We may become subject to new laws and regulations involving services and transactions in the areas of electronic commerce, which could increase costs of compliance

 

In conducting our business, we are subject to various laws and regulations relating to commercial transactions generally, such as the Uniform Commercial Code, and we are also subject to the electronic funds transfer rules embodied in Regulation E promulgated by the Board of Governors of the Federal Reserve System. Congress has held hearings regarding, and various agencies are considering, whether to regulate providers of services and transactions in the electronic commerce market. It is possible that Congress, the states or various government agencies could impose new or additional requirements on the electronic commerce market or entities operating therein.
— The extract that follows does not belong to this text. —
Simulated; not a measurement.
{"formula": "Fe7O8", "space_group": "P-1", "property": "magnetic ground state among collinear orders", "method": {"name": "r²SCAN+U (U = 2.5 eV on Fe)", "program": "dft", "known_error": "On oxides and halides with a U in our tests, it told rightly whether a magnet has a net moment or is an antiferromagnet in 158 of 184, missed measured ordered moments by 0.3 μB on average, and gave an order to 10 of 11 that really have none. Its competing phases and elements may have used one too. Put on one zero, their energies agreed within 0.13 meV per atom in nine of ten, but about one magnetic run in fifty ended in another state."}, "notes": ["The moments are spins alone, and a site's is that within a sphere whose radius is about 0.4 of its atom's shortest bond.", "A label such as Fe1 counts that element's sites, in the structure's order.", "In our tests on oxides, the gap in r²SCAN with a U missed measured ones by 0.5 eV on average, and was about as often too wide as too narrow."], "caution": "Some of these results are doubtful; see the notes after them.", "values": {"magnetic_order": "ferrimagnetic", "kind_of_order_is_decided_in_this_method": true, "net_moment_μB_per_formula_unit": 4.0, "magnetisation_T": 0.29, "site_moments_μB": {"Fe1": -3.42, "Fe2": 3.97, "Fe3": -3.94, "Fe4": 3.43, "Fe5": 3.96, "Fe6": -3.94, "Fe7": 3.42, "Fe8": -3.49, "Fe9": 3.43, "Fe10": -3.42, "Fe11": 3.42, "O1": -0.08, "O2": 0.09, "O3": 0.05, "O4": 0.04, "O5": 0.07, "O6": 0.04, "O7": -0.07, "O8": 0.1}, "list_of_orders": [{"order": "the ground state's order (spins opposed in none of the Fe1–Fe10 pairs at 3.00 Å, none of the Fe7–Fe9 pairs at 3.00 Å, all of the Fe11–Fe8 pairs at 3.01 Å, all of the Fe3–Fe9 pairs at 3.01 Å, all of the Fe11–Fe6 pairs at 4.22 Å, all of the Fe10–Fe4 pairs at 4.22 Å and all of the Fe8–Fe9 pairs at 4.24 Å)", "energy_meV_per_magnetic_atom": -39}, {"order": "spins opposed in all of the Fe1–Fe10 pairs at 3.00 Å, all of the Fe7–Fe9 pairs at 3.00 Å, none of the Fe11–Fe8 pairs at 3.01 Å, none of the Fe3–Fe9 pairs at 3.01 Å, all of the Fe11–Fe6 pairs at 4.22 Å, all of the Fe10–Fe4 pairs at 4.22 Å and all of the Fe8–Fe9 pairs at 4.24 Å", "energy_meV_per_magnetic_atom": -37}, {"order": "spins opposed in none of the Fe1–Fe10 pairs at 3.00 Å, none of the Fe7–Fe9 pairs at 3.00 Å, all of the Fe11–Fe8 pairs at 3.01 Å, none of the Fe3–Fe9 pairs at 3.01 Å, all of the Fe11–Fe6 pairs at 4.22 Å, all of the Fe10–Fe4 pairs at 4.22 Å and all of the Fe8–Fe9 pairs at 4.24 Å", "energy_meV_per_magnetic_atom": -32}, {"order": "parallel spins", "energy_meV_per_magnetic_atom": 0}]}, "structure": {"cell": {"a": 6.045, "b": 6.045, "c": 10.505, "alpha": 74.01, "beta": 73.46, "gamma": 60.71}, "sites": [["Fe", "1a", 0, 0, 0], ["Fe", "1b", 0, 0, 0.5], ["Fe", "1c", 0, 0.5, 0], ["Fe", "1d", 0.5, 0, 0], ["Fe", "1e", 0.5, 0.5, 0], ["Fe", "1f", 0.5, 0, 0.5], ["Fe", "1g", 0, 0.5, 0.5], ["Fe", "1h", 0.5, 0.5, 0.5], ["Fe", "2i", 0.2408, 0.2589, 0.2512], ["Fe", "2i", 0.251, 0.7552, 0.7514], ["Fe", "2i", 0.254, 0.752, 0.2505], ["O", "2i", 0.1161, 0.1486, 0.1183], ["O", "2i", 0.1229, 0.6558, 0.6218], ["O", "2i", 0.1305, 0.1276, 0.6073], ["O", "2i", 0.1417, 0.6378, 0.1151], ["O", "2i", 0.3516, 0.8814, 0.3812], ["O", "2i", 0.3666, 0.3745, 0.893], ["O", "2i", 0.3819, 0.3577, 0.3821], ["O", "2i", 0.3988, 0.8351, 0.8742]], "relaxed_in": "r²SCAN+U (U = 2.5 eV on Fe)", "starting_structure": "a calculated one from the Materials Project"}, "ground_state": {"method": "r²SCAN+U", "program": "dft", "energy_above_hull_meV_per_atom": 69}, "notes_on_the_results": {"notes": ["By their coarse meshes of k-points, the list's energies can be several meV off.", "The lowest calculated mixture of competing phases rests on the fitted energy of Fe, with which that metal's compounds are usually off by 0.1 eV for each of its atoms, and seldom by over 0.3. Alloys and other metal-rich compounds of Fe are left out in r²SCAN+U, and one of them might lower the mixture.", "Spins are parallel out to 3.00 Å, and opposed in all of the Fe1–Fe4 pairs at 3.02 Å and in all of the Fe2–Fe6 pairs at 3.02 Å. The pairs that O bridges at over 140° are Fe–O–Fe at 4.22 to 4.36 Å (169 to 180°), all opposed.", "This is the lowest state found from 94 collinear starts. The list's distances and energies, per Fe, are from rougher runs with fewer k-points, on the structure relaxed from parallel spins. With the two compared states relaxed and with the full k-points, this state lies 42 meV per Fe below parallel spins. The list leaves out further states, from −32 up.", "The electrons with a U may settle in several states, and this is the lowest that a search found in this cell."]}}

If enacted, these laws, rules and regulations could be imposed on our business and industry and could result in substantial compliance costs.

 

Risks Related to International Operations and Expansion

 

Our future success depends on our expansion into international markets and revenue from international operations may not grow enough to offset the cost of expansion.

 

A component of our strategy is our planned expansion into international markets. Revenue from international operations may not grow enough to offset the cost of establishing and expanding these international operations. We currently deliver multimedia messaging and conferencing services worldwide. While we have significant international experience in the delivery of our multimedia messaging services, we have only limited experience in marketing and distributing our conferencing services. Accordingly, we may not be able to successfully market, sell and deliver our conferencing services in the new international markets.

 


There are risks inherent in international operations that could hinder our international growth strategy.

 

Our ability to achieve future success will depend in part on the expansion of our international operations. There are difficulties and risks inherent in doing business on an international level that could prevent us from selling our products and services in other countries or hinder our expansion once we have established international operations, including, among other things, the following:

 

  burdensome regulatory requirements and unexpected changes in these requirements;

 

  export restrictions and controls relating to technology;

 

  tariffs and other trade barriers;

 

  difficulties in staffing and managing international operations;

 

  longer payment cycles;

 

  problems in collecting accounts receivable;

 

  political and economic instability;

 

  fluctuations in currency exchange rates;

 

  seasonal reductions in business activity during the summer months in Europe and other parts of the world; and

 

  potentially adverse tax consequences.

 

We could experience losses from fluctuations in currency exchange rates.

 

Because we conduct business outside the United States, some of our expenses and revenues are derived in foreign currencies. In particular, a significant portion of our multimedia messaging business is conducted outside the United States and a significant portion of our revenues and expenses from that business are derived in foreign currencies. Accordingly, we could experience material losses due to fluctuations in foreign currencies. We have not experienced any material losses from fluctuations in currency exchange rates, but we could in the future. We typically denominate foreign transactions in foreign currency and have not regularly engaged in hedging transactions, although we may engage in hedging transactions from time to time in the future.